Leading government economist David Gruen has been appointed to replace David Kalisch as head of the Australian Bureau of Statistics.
Dr Gruen is a well regarded macroeconomist and bureaucrat who was a key member of the Treasury team that advised the Rudd Government on its response to the global financial crisis.
From Treasury he moved to the Department of Prime Minister and Cabinet, where he has served as a deputy secretary with responsibility for G20 and the economy.
Treasurer Josh Frydenberg said Dr Gruen was a highly experienced bureaucrat who had a "demonstrated track record of leadership in public policy and outstanding economic and international credentials".
"The skills and experience Dr Gruen will bring to the position will ensure the ABS continues to be responsive to community, business and government needs for data, statistics and insights," Mr Frydenberg said.
Dr Gruen, who takes up the five-year appointment on December 11, comes to position at a difficult time for the agency.
Mr Kalisch used his final public address as Australian Statistician to warn that ballooning data security costs were eating into the ABS's ability to produce vital reports on the economy and society.
In a speech to the Institute of Public Administration Australia on November 28, the statistician said that technological advances had enabled the agency to make much greater use of the information it produced.
But, in a veiled swipe at the Federal Government's tight financial constraints, Mr Kalisch said the cost of protecting this data was rising, reducing the amount that could be devoted to gathering and producing statistics.
"Technology is not just an enabler, but a source of vulnerability for both operations and reputations," the chief statistician said. "Overall, ABS is having to devote more of our scarce resource to regularly enhance our physical data security, but this does reduce resources available for statistical production."
Earlier this year the ABS reported a 30 per cent cut in real terms to its operational funding in the past decade, coinciding with rising data collection costs and increasing demand for information.
At the time, Mr Kalisch said this "conundrum" had forced the statistics agency to pare back some of its operations.
"While ABS is more efficient and effective than it was previously, funding cuts of this level inevitably reduce the service we can provide for governments, businesses and the community," he said in the agency's annual report.
"Our economic, labour market and population statistics have been prioritised, and are consuming an increasing share of our budget funding.
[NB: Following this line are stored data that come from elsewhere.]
Simulation summary

Al-substituting Zr at the [001] symmetric tilt Σ5 (210) grain boundary in CsCl-type NiAl, Γ = 1/0.73 atoms/nm² by PBEsol (remark: not checked against measurements) → Rice-Wang embrittlement energy per solute atom, signed negative for embrittlers and positive for cohesion enhancers, solute at its lowest-energy site on either fracture surface 0.38 eV
P at the fcc Rh Σ9 (221)[1-10] symmetric tilt GB, Γ = 1/0.87 atoms/nm² by RPBE (remark: only its sign in r2SCAN was checked against measurements) → Rice-Wang embrittlement energy per solute atom, signed negative for embrittlers and positive for cohesion enhancers, solute at its lowest-energy site on either fracture surface -0.38 eV
sigma-9 (221)[1-10] symmetric tilt grain boundary in bcc Mo containing Si, Γ = 1/0.89 atoms/nm² by RPBE (remark: only its sign in r2SCAN was checked against measurements) → Rice-Wang embrittlement energy per solute atom, signed negative for embrittlers and positive for cohesion enhancers, solute at its lowest-energy site on either fracture surface -0.05 eV
interstitial O at the coincidence interface of Pnma NiSi(010) with Ta-terminated WC-type TaN(0001), one solute atom per 1.42 nm², matched at 5:19 surface cells, rotated by 7.4°, TaN strained by 3.5% and -3% by RPBE (remark: the same calculation in r2SCAN missed its lab check; an idealized interface, with no sites tried inside the TaN; the conductor would break within itself first) → ΔW_sep per solute atom (Rice-Wang), solute on the TaN fracture surface, negative for embrittlement -2.46 eV
Mn at the coincidence interface of Ru(0001) with N-terminated TiN(111), one solute atom per 1.01 nm², matched at 16:13 surface cells, rotated by 13.9°, TiN strained by 0.3% and 0.3% by RPBE (remark: the same calculation in r2SCAN missed its lab check; an idealized interface, with no sites tried inside the TiN) → ΔW_sep per solute atom (Rice-Wang), solute on the TiN fracture surface, negative for embrittlement -0.14 eV
sulfur substituted for silicon at the (113) twin boundary in C54-structured TiSi₂, boundary solute density of one atom per 0.72 nm², a, b and c assigned from shortest to longest axis by r2SCAN (remark: not checked against measurements; the fracture surfaces are metastable) → Rice-Wang embrittlement energy per solute atom, signed negative for embrittlers and positive for cohesion enhancers, solute at its lowest-energy site on either fracture surface -1.46 eV, ΔW_sep per unit area with the solute on its preferred fracture surface, at the most stable site -0.33 J/m², fracture-surface segregation energy, lowest over the sites of both surfaces, relative to substitutional solute in bulk TiSi₂ (negative = attractive) -1.77 eV
Cu impurity at the Σ5 (310)[001] symmetric tilt grain boundary in face-centered cubic Ir, Γ = 1/0.94 atoms/nm² by r2SCAN (remark: only its sign was checked against measurements) → Δ(2γ_int) per solute atom in the Rice-Wang model, solute in the as-cleaved position (negative = embrittling) -0.31 eV, Δ(2γ_int), solute left at its as-cleaved site -0.05 J/m²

These will now be the statistics at risk if there are further cuts to ABS funding over future years."
A low-point of Mr Kalisch's term as chief statistician came in 2016 when people threatened to boycott the census over data privacy concerns, and then the census website crashed.
"I have never experienced anything like the media, social media and political response to the 2016 Census, until it happened," he said, and advised the audience, mainly comprising public servants, that "you need to maintain perspective, integrity and authenticity while the maelstrom is at its peak".
But he insisted that the census that year was a success.
"I still get angry when people refer to #Censusfail, because it didn't.
"ABS and the community response ensured that the 2016 Census succeeded."